White calls this persona of Diana the ‘wounded healer’, and she used it against her husband in their public war. This is one of many arresting phrases (‘soap opera widow’ for Diana’s get-up at the BBC Bashir interview, is another) in Dianaworld. I didn’t think it possible to produce an interesting book about Princess Diana at this juncture, but, by George, White has done it. There are few new facts for Diana watchers; nor can any be expected. But there is an admirable intelligence at work here. White identifies behavioural principles from disparate actions. He sees the way she did as she was done to – how the stalked started stalking, the watched began watching. Also, he perceives how her positive social contributions threw a negative shadow onto her private relationships: all the nurturing and ‘love’ she distributed obsessively were contrived to make conspicuous the lack of such things in her own life. He’s very good, too, at showing how the pristine archetype of the ‘English rose’ eroded over time, so that the frantic mourning for her was performed more by immigrant Britons and Americans, and less by the tribe she came from, who perceived her as a class traitor.

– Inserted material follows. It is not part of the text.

First-principles data

When half-Heusler NiPbTi is calculated with r2SCAN meta-GGA, the energy above the hull (EAH) is 0.0 meV atom⁻¹, the cohesive energy E_c is 4.35 eV per atom, the calculated density is 9.64 g/cm3 and the ΔH_f (incl. SOC) is -0.300 eV per atom. We ran r2SCAN meta-GGA on HfRh2Sn2 (Pmmn, No. 59) and found that its closest Rh–Sn contact distance is 2.67 Å and its closest Hf–Rh contact distance is 2.70 Å. We ran r2SCAN meta-GGA on Ge2Rh (I4/mcm, No. 140) and found that its Bader volume averaged over Rh sites is 16.3 Å³ and its Bader volume averaged over Ge sites is 15.4 Å³. We ran r²SCAN+rVV10 on AgBrCaTe (R-3m, No. 166) and found that its energy offset between the first and second valence bands is 0.00 eV. We ran r2SCAN meta-GGA on Pd8Ge2As (Immm) and found that its 4d orbital population per Pd atom (occupied states) is 9.3, its normalized first moment of the occupied Pd 4d projected density of states about E_F is -3.10 eV, its 4s orbital population per Ge atom (occupied states) is 1.4, its normalized first moment of the occupied Ge 4s projected density of states about E_F is -9.48 eV, its 4p orbital population per Ge atom (occupied states) is 2.7 and its normalized first moment of the occupied Ge 4p projected density of states about E_F is -4.25 eV. We ran r²SCAN+rVV10 shifted to the HSE06 gap on AuBr2ClCs (I4/mmm, No. 139) and found that its index of refraction at 589 nm for light polarized perpendicular to the c-axis is 1.19 and its refractive index n in the crystallographic c direction at λ = 589 nm is 2.11. We ran r2SCAN meta-GGA on AgPrSn (P6_3mc, No. 186) and found that its unscreened plasma frequency is 1.58 eV, its v_F,rms is 4.29 ×10⁵ m/s, its product of resistivity and mean free path is 103 ×10⁻¹⁶ Ω m², its plasma frequency along the direction where it is lowest is 1.07 eV, its largest intraband plasma frequency is 1.78 eV and its product of bulk resistivity and mean free path (ρ_0λ) along the optimal axis is 85.8 ×10⁻¹⁶ Ω m². When FeGaCl5 (C2/c) is calculated with r²SCAN+U+rVV10, the mean atomic volume is 25.2 A^3/atom. When CoKO8S2 (C2/m, No. 12) is calculated with r²SCAN+U, the electron effective mass along a is 3.0 m_e and the electron effective mass along b is 6.0 m_e. When Rb2Cu(SO4)2·6H2O (P21/c) is calculated with HSE06 hybrid DFT, the computed direct gap E_g^dir is 4.55 eV. We ran r2SCAN meta-GGA on Cu5FeSc6 (Immm, No. 71) and found that its closest Sc–Cu contact distance is 2.75 Å and its closest Sc–Fe contact distance is 2.75 Å. We ran r2SCAN meta-GGA on CaHfNi10 (Pmmm, No. 47) and found that its formation energy is -0.17 eV per atom. When Ag7Pt3 (C2/m, No. 12) is calculated with r2SCAN meta-GGA, the NN Pt–Pt separation is 2.81 Å, the closest Pt–Ag contact distance is 2.83 Å and the NN Ag–Ag separation is 2.85 Å. We ran r2SCAN meta-GGA on LaVN3 (P1) and found that its bulk modulus is 130 GPa. When CuN4Ti8 (C2/m, No. 12) is calculated with r2SCAN meta-GGA, the average Bader charge of Cu is -1.24 e, the average Bader charge of Ti is 1.13 e and the average Bader charge of N is -1.95 e. We ran r2SCAN meta-GGA on ordered Hf0.5Zr2.5Zn2 (P4/mmm, No. 123) and found that its DOS at E_F is 0.56 per eV per atom. When Au7Pt3 (C2/m, No. 12) is calculated with r2SCAN meta-GGA, the mean atomic volume is 16.8 A^3/atom. When Ba5Sb2AsO (Cmc21) is calculated with r²SCAN+rVV10, the magnitude of the As spin magnetic moment with spin-orbit coupling is 0.24 μB. We ran r2SCAN meta-GGA on BaAu5In (R-3m) and found that its average Bader charge of Ba is 1.37 e, its average Bader charge of Au is -0.40 e and its average Bader charge of In is 0.61 e. When Ruddlesden–Popper Br7Cs3Pb2 is calculated with r²SCAN+rVV10, the computed direct gap E_g^dir is 2.31 eV and the computed band gap in the presence of spin-orbit coupling is 1.34 eV. We ran r²SCAN+rVV10 on Cs5I6Tl (C2/m, No. 12) and found that its thallium electric field gradient (V_zz) is 0.53 ×10²¹ V/m² and its asymmetry parameter of the electric field gradient at Tl is 0.26. We ran r2SCAN meta-GGA on AlCaFGe (P4/nmm, No. 129) and found that its energy offset between the first and second valence bands is 0.00 eV. We ran r²SCAN shifted to the HSE06 gap on SmPO4 (P6422) and found that its n(0) is 1.65, its electronic part of the relative permittivity (ε_el) is 2.72, its n at 589 nm is 1.67, its birefringence Δn at long wavelengths is 0.057, its Δn(589 nm) is 0.060 and its Abbe coefficient is 64. When LaN3TaZr (P2_1/m, No. 11) is calculated with HSE06 hybrid DFT, the computed band gap in the presence of spin-orbit coupling is 0.00 eV. We ran r2SCAN meta-GGA on Ge2Mg2Ni3 (Pmma, No. 51) and found that its imaginary part of the interband dielectric function at 3 eV is 10 and its imaginary part of the interband dielectric function at 5 eV is 7.2. We ran r2SCAN meta-GGA on PuScSe2 (R-3m, No. 166) and found that its unscreened plasma frequency is 3.06 eV, its v_F,rms is 2.85 ×10⁵ m/s, its product of resistivity and mean free path is 20.2 ×10⁻¹⁶ Ω m², its plasma frequency along the direction where it is lowest is 2.33 eV, its largest intraband plasma frequency is 3.36 eV and its product of bulk resistivity and mean free path (ρ_0λ) along the optimal axis is 17.1 ×10⁻¹⁶ Ω m². When Nb2PdSn (Immm, No. 71) is calculated with r2SCAN meta-GGA, the real relative permittivity (n² − k²) at 633 nm is 0.02 and the Im(ε) at 633 nm is 22. When Al2Pt2Y (I4/mmm, No. 139) is calculated with r2SCAN meta-GGA (remark: metallic, and in good metals electrons carry most of the heat), the B/G is 4.76, the P-wave velocity V_P is 4.26 km s⁻¹, the shear-wave speed c_s is 1.73 km s⁻¹, the mean sound velocity v_m is 1.95 km s⁻¹, the T_D is 220 K and the minimal lattice thermal conductivity (k_min) is 0.61 W/m-K. We ran r²SCAN+U on FrTiVF6 (Imma) and found that its mean Ti spin magnetic moment including the spin polarization it induces is 1 μB and its mean V spin magnetic moment including the spin polarization it induces is 3 μB. We ran r2SCAN meta-GGA on Sc2Ru2Si2C (C2/m) and found that its bare conduction-electron plasma energy E_p is 3.06 eV, its lowest principal unscreened plasma frequency is 2.66 eV, its lowest plasmon frequency is 18.92 eV, its solar energy absorption of an opaque layer is 49 %, its visible light transmission (VLT) through a 10 nm film is 26 % and its hyperbolic bandwidth is 0.00 eV. We ran r²SCAN shifted to the HSE06 gap on CaFS (I4/mmm, No. 139) and found that its photon energy hν at the 1 per micron onset of direct absorption is 3.95 eV, its computed offset of the absorption onset above the band gap is 0.80 eV, its photon energy hν at the 10 per micron onset of direct absorption is 6.10 eV, its absorption coefficient at 589 nm from direct transitions is 0.00 per μm and its maximum theoretical PV efficiency for a 0.5-micrometer-thick absorber (direct absorption only) is 1.0 %. We ran r2SCAN meta-GGA on Fe2RhIr6 (P-1) and found that its elastic stiffness C44 is 133 GPa, its elastic stiffness C55 is 133 GPa, its elastic stiffness C66 is 160 GPa, its elastic stiffness C14 is 5.0 GPa, its elastic stiffness C15 is 8.7 GPa and its elastic stiffness C16 is -7.6 GPa.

There are some missteps and misunderstandings here. It’s only three decades since she died and yet some aspects of her environment and effect have been wholly misconstrued, making one wonder whether social historians writing about, say, the 1840s are getting anything right at all. For example, the Sloane Rangers, for whom she played – at least at first – a role akin to that of a regimental mascot, weren’t ‘young, idle, and rich’; they were an urbanised rural class clinging together in the face of postwar decline. Diana was never well dressed. To her contemporaries, she looked like the mother of the bride at a Home Counties wedding. There are some stories, too, that White hasn’t attempted to tell, perhaps because nobody has. One is that of her relationship with her long-hated stepmother, Raine Spencer, with whom Diana reconciled after the divorce – whereupon Raine immediately sold her to Mohamed Al-Fayed, her boss at Harrods, with results we all know.
White provides a reminder that Diana’s lover Major James Hewitt was initially engaged as her riding instructor. One of the few people to pick up on her little-noted equestrian interest was General Mustafa Tlass, the Assad family’s ‘long-serving henchman’, who amassed the largest collection of Diana-themed books in the world and tried to send her, among other gifts, a horse, perhaps thinking this was the secret to Hewitt’s success. How did the riding lessons go? If Dianaworld had been written by Craig Brown, we might have had a whole chapter about Diana’s adventures with nosebags, saddle soap and gymkhanas, perhaps in the style of Josephine Pullein-Thompson. This is not that book, but it is very fine nonetheless.